The fate of the US dollar is emerging as a leading theme of the post-global credit crisis period. The US dollar matters internationally because from the 1950s onwards it has served as the world's leading reserve currency.
Its position in this role was enhanced when US President Richard Nixon ended gold convertibility of the greenback in 1971, effectively destroying the Bretton Woods system.
This year concerns have mounted about the US dollar's stability as an international store of value and falling US dollar exchange rates have got a lot of people worried about the consequences.
The rout of the US dollar has several factors behind it:
- The US Federal Reserve has set the official Federal Funds overnight interest rate at between zero and 0.25% and repeatedly indicated it will be leaving that rate in place for an extended period
- At the same time the Fed has run a massive quantitative easing ("printing money") programme that has sharply increased US dollar supply
- The US Federal government has launched a huge fiscal stimulus program debt-funded by massive issuance of US Treasury notes and bonds
All these decisions by US government authorities have conspired to create conditions wherein the US dollar slips in value relative to the currencies of many other countries. Although the official US government line is that a strong greenback policy is in place, unofficially the benefits of a weak currency cannot be lost on the Americans.

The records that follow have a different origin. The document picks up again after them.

ML-r2SCAN+rVV10 with HSE06 band edges gives Pd4Se (100) on top of SrPo (100) (remark: this method failed a lab check) a Schottky barrier height for electrons of 1.0 eV.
Properties predicted by machine learning (not simulated directly)

[ML-DFT (r2SCAN)] tetragonal VMoRu2 in P4/mmm: absorptive part of the interband relative permittivity at 0.75 eV = 61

Surrogate-model predictions for real and hypothetical materials:

ML-HSE06 run on Cu2MgSiTeSe3 (Cm), Co on Mg's site (remark: further charges may be stable) finished: charge-state transition level (0/1-) under the CBM = 0.54 eV
ML-HSE06 run on BaAu₂SnS₄ (No. 20), K substituting for Ba (remark: further charges may be stable) finished: charge-state transition level (0/1-) under the CBM = 1.47 eV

For the US, having the greenback feeble for an extended time helps cut the debt burden of the fiscal blowout, while boosting exports, hindering imports, encouraging import substitution industries, and mitigating soaring unemployment rates. Signs of how the dollar's status has fallen include increased speculation that it will lose its reserve currency role. There have been reports - hotly denied - that oil producing countries are looking at moving away from the US dollar as the standard currency unit of crude oil pricing. Instead, a basket of currencies, including gold would be used, and a big surge in the value of gold has resulted as it comes back into vogue as a currency in its own right.

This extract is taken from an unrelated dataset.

Predictions of a model fitted to DFT

We ran ML-r2SCAN+rVV10 on Y5CTe5 [C2/m] and found that its Fermi-level density of states is 0.255 per eV per atom. When orthorhombic HfSc₄Ca [Amm2, orthorhombic] is calculated with ML-r2SCAN, the Fermi-level density of states is 0.94 per eV per atom. We ran ML-r2SCAN on trigonal Ga₇Sc₁₂La₂ [P-3, trigonal] and found that its Fermi-level density of states is 0.636 per eV per atom. When tetragonal RhIn₂Ba₄ [I4₁/amd, tetragonal] is calculated with ML-r2SCAN, the Fermi-level density of states is 0.694 per eV per atom. We ran ML-r2SCAN+rVV10 on S2BiSe3 [P-3m1] and found that its Fermi-level density of states is 0.430 per eV per atom. When Y4Sc2Cr3Ge3 [P4/mmm] is calculated with ML-r2SCAN, the Fermi-level density of states is 0.470 per eV per atom. We ran ML-r2SCAN on tetragonal Pt₆RhSb [P4/mmm, tetragonal] and found that its Fermi-level density of states is 1.04 per eV per atom. We ran ML-r2SCAN on cubic GaLa₃ [Pm-3m, cubic] and found that its Fermi-level density of states is 1.40 per eV per atom. We ran ML-r2SCAN on SrPdAu11 [C2/m] and found that its Fermi-level density of states is 0.259 per eV per atom. We ran ML-r2SCAN on tetragonal Zr₃Si [P4₂/n, tetragonal] and found that its Fermi-level density of states is 0.94 per eV per atom. When cubic GaBiNi₃ [Pm-3m, cubic] is calculated with ML-r2SCAN+rVV10, the Fermi-level density of states is 0.574 per eV per atom. We ran ML-r2SCAN on hexagonal Zn₂FeZr₃Hf₃ [P-62m, hexagonal] and found that its Fermi-level density of states is 1.09 per eV per atom. When ZnCo2P [Pnma] is calculated with ML-r2SCAN, the Fermi-level density of states is 0.386 per eV per atom. When cubic In₄PdSc₄ [Fm-3m, cubic] is calculated with ML-r2SCAN, the Fermi-level density of states is 0.592 per eV per atom. When MnPd4Au [P21/m] is calculated with ML-r2SCAN, the Fermi-level density of states is 0.526 per eV per atom. When monoclinic V₃Ta₂Hf₃B₁₂ [Pm, monoclinic] is calculated with ML-r2SCAN, the Fermi-level density of states is 0.247 per eV per atom. We ran ML-r2SCAN on monoclinic NiCr₂Al₁₉ [C2, monoclinic] and found that its Fermi-level density of states is 0.338 per eV per atom. We ran ML-r2SCAN on tetragonal Cu₇Al₃La₄Si₂ [I4₁/amd, tetragonal] and found that its Fermi-level density of states is 0.607 per eV per atom. When Sc3Al14CrGe3As2 [P4/nmm] is calculated with ML-r2SCAN, the Fermi-level density of states is 0.286 per eV per atom. We ran ML-r2SCAN on monoclinic CuZnS₂O₂ [C2/m, monoclinic] and found that its Fermi-level density of states is 0.138 per eV per atom. When Sn5As4Te [Immm] is calculated with ML-r2SCAN+rVV10, the Fermi-level density of states is 0.397 per eV per atom. When tetragonal Zn₅AuRh₂Mg₂ [P4/mbm, tetragonal] is calculated with ML-r2SCAN, the Fermi-level density of states is 0.320 per eV per atom. We ran ML-r2SCAN on Y4ScSn3 [I4/mcm] and found that its Fermi-level density of states is 0.651 per eV per atom. We ran ML-r2SCAN on orthorhombic Ga₅Co₆Sc [Cmmm, orthorhombic] and found that its Fermi-level density of states is 0.299 per eV per atom.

Investment implications include the return of global inflationary pressures, compensatory increases in bond yields, rising commodity prices (most commodities are priced internationally in US dollars), and popularity of hedge fund strategies that are short the US dollar and long the other currencies that are obliged to rise as the greenback sinks - particularly emerging market currencies.
Investment portfolio hedging strategies will need to take account of a greenback weaker for longer in the face of evidence that what American officials say about their strong greenback policy bears little connection with what they are doing to undermine its value in the US national interest.
As President Nixon's Treasury Secretary John Connally once said to an assembled group of foreign finance ministers, "The dollar may be our currency, but it's your problem!"